▶ **What the exercise asks**
Answer these questions from the text on redirects below.
(a) What are paper redirects very often the printed-out versions of?
(b) Where do a lot of complicated mystery novels redirect the reader?
(c) What words are given as an example of text printed on clothes?

▶ **Document section**
★ ★ ★ ★

Paper redirects[edit]

Paper redirects are very often the printed-out versions of Web redirects. Scientific reviews that just repeat what different scientific investigations report and often (but not always) redirect the reader to all of them are another case. Finally, the address on the paper is also a kind of paper redirect as it does not contain anything except for the location of the place someone wants you to visit.

Other redirects, if been printed out but not on paper, are called real-life redirects. Books are very rarely considered redirects as they often contain some information. But a lot of complicated mystery novels redirect the reader to the previous pages where the reader may find the clue to the murder that he missed. [2]

Real-life redirects[edit]

A typical redirect used for a secret purpose.

The redirects in real life are maps, signposts and different clothes with the text printed on them (such as "Go Away", for example). They are often not very successful as it requires more than simple clicking to redirect their target audience to the place they want. Also, the principal differences between the real-life redirects and the virtual redirects (not the obvious one) is that a lot of people on the Internet, who get into the trap of the redirectors, are not willing to be relocated. Opposite to this, people who are redirected by, for example, signposts actually do want to move somewhere else and do not know where they currently are. [3]

References[edit]

  1. Web redirects often try to welcome people in order to hide their nature as long as they can.
  2. A lot of readers actually miss the murder.
  3. Those people are often called "fugitives".

★ ★ ★ ★

▶ **Record extracts**
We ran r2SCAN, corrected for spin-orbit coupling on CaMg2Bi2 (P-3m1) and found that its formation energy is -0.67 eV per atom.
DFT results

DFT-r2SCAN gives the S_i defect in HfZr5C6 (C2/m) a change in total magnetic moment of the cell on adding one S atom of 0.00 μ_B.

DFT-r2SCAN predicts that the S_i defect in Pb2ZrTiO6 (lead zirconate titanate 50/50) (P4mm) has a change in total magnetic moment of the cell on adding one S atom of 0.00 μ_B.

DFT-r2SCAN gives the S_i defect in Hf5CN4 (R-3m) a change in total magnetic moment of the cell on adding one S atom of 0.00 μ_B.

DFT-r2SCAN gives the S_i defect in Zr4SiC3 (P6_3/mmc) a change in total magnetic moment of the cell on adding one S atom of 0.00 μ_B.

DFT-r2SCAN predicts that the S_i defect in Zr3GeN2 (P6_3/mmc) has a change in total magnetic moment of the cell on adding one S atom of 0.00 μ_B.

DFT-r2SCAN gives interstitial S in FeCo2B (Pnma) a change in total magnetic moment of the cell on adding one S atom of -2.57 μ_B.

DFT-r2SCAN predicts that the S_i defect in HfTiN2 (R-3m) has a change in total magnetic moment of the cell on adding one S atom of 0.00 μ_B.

★ ★ ★ ★

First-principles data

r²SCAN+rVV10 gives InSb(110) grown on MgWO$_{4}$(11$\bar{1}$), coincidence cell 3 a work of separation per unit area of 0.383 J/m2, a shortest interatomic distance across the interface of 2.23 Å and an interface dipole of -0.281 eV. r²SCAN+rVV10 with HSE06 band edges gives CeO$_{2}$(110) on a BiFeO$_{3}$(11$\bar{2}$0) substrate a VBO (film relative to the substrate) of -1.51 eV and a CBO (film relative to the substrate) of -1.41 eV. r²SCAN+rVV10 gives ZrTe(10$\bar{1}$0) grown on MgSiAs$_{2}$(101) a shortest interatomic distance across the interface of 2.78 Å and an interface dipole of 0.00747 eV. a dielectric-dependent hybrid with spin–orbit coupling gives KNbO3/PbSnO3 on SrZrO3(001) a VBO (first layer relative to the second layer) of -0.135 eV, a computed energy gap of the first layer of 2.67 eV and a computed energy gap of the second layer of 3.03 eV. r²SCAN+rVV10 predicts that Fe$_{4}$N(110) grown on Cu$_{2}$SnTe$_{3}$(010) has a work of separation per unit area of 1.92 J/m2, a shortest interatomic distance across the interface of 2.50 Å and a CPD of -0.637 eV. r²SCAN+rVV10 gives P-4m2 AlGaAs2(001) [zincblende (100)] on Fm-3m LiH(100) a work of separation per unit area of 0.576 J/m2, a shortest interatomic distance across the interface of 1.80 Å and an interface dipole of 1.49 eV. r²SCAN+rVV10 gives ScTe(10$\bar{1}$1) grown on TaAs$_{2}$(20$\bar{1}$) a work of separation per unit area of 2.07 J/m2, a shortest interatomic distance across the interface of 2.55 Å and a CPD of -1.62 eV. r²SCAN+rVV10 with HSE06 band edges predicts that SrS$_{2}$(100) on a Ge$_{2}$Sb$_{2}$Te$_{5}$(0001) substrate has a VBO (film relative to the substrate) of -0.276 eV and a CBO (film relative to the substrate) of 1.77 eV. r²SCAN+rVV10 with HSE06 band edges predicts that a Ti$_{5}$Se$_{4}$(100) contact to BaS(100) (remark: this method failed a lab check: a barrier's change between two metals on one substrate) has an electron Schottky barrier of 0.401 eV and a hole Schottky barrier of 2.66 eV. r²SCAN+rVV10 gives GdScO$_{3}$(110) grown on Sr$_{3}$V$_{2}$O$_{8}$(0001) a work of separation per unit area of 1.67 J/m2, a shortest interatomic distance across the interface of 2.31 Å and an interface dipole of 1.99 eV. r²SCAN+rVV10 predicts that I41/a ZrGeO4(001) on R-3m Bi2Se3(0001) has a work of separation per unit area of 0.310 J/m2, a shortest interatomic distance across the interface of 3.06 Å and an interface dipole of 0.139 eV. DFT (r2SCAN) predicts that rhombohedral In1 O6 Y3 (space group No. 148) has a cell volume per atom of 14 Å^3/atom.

★ ★ ★ ★

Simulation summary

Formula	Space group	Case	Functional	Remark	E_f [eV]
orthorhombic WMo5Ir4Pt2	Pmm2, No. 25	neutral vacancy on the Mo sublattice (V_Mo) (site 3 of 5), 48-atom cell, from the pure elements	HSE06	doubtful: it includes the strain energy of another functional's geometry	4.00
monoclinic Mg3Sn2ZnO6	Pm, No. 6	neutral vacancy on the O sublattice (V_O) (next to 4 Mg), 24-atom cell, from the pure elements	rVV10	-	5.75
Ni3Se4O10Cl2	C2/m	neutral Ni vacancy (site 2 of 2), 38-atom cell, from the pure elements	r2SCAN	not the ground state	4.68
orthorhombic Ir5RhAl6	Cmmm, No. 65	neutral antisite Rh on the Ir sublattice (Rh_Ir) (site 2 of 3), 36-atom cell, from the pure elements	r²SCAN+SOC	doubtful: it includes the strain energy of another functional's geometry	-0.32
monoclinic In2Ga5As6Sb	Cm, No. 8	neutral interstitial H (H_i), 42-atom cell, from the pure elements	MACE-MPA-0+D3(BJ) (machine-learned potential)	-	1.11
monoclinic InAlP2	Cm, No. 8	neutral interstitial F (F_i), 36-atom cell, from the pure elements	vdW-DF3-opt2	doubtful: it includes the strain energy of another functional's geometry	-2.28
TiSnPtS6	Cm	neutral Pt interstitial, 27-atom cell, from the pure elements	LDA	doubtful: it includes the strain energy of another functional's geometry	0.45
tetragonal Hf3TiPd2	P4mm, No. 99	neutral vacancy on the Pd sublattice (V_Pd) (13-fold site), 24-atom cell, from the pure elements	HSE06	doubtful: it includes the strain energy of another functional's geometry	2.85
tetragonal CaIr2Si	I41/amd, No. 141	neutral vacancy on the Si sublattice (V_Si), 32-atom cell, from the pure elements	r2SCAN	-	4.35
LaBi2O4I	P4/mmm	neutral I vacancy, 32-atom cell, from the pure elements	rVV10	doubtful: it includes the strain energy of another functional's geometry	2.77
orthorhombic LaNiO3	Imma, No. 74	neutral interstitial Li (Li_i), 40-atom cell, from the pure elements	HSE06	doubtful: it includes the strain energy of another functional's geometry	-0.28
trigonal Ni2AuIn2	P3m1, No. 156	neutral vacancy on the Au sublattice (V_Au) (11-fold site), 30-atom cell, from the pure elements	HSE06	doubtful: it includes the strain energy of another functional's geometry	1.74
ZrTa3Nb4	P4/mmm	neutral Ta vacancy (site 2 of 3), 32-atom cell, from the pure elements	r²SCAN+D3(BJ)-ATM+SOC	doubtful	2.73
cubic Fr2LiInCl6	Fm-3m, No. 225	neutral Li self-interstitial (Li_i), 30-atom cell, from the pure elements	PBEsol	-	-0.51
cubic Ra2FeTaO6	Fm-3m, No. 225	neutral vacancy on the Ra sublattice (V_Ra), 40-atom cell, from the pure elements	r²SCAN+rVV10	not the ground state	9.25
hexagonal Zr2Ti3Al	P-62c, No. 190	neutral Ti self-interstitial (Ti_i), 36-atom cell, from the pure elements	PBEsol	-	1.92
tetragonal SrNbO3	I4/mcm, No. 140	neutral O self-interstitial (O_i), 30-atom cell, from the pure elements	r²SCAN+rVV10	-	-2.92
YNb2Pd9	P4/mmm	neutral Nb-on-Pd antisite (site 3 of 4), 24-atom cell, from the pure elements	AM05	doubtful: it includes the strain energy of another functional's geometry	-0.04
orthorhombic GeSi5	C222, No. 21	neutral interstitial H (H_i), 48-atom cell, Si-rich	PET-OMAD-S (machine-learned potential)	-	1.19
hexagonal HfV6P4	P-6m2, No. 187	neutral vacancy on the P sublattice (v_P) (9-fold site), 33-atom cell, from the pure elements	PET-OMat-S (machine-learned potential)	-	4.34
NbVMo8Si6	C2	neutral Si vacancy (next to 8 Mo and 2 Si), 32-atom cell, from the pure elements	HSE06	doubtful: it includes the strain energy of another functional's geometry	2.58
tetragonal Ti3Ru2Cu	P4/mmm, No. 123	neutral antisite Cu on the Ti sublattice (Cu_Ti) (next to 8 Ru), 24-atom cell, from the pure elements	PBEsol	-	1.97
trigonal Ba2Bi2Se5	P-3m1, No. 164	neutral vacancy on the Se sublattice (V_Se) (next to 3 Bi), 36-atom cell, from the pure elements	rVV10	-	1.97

★ ★ ★ ★

▶ **The answer**
(a) Web redirects
(b) To the previous pages
(c) "Go Away"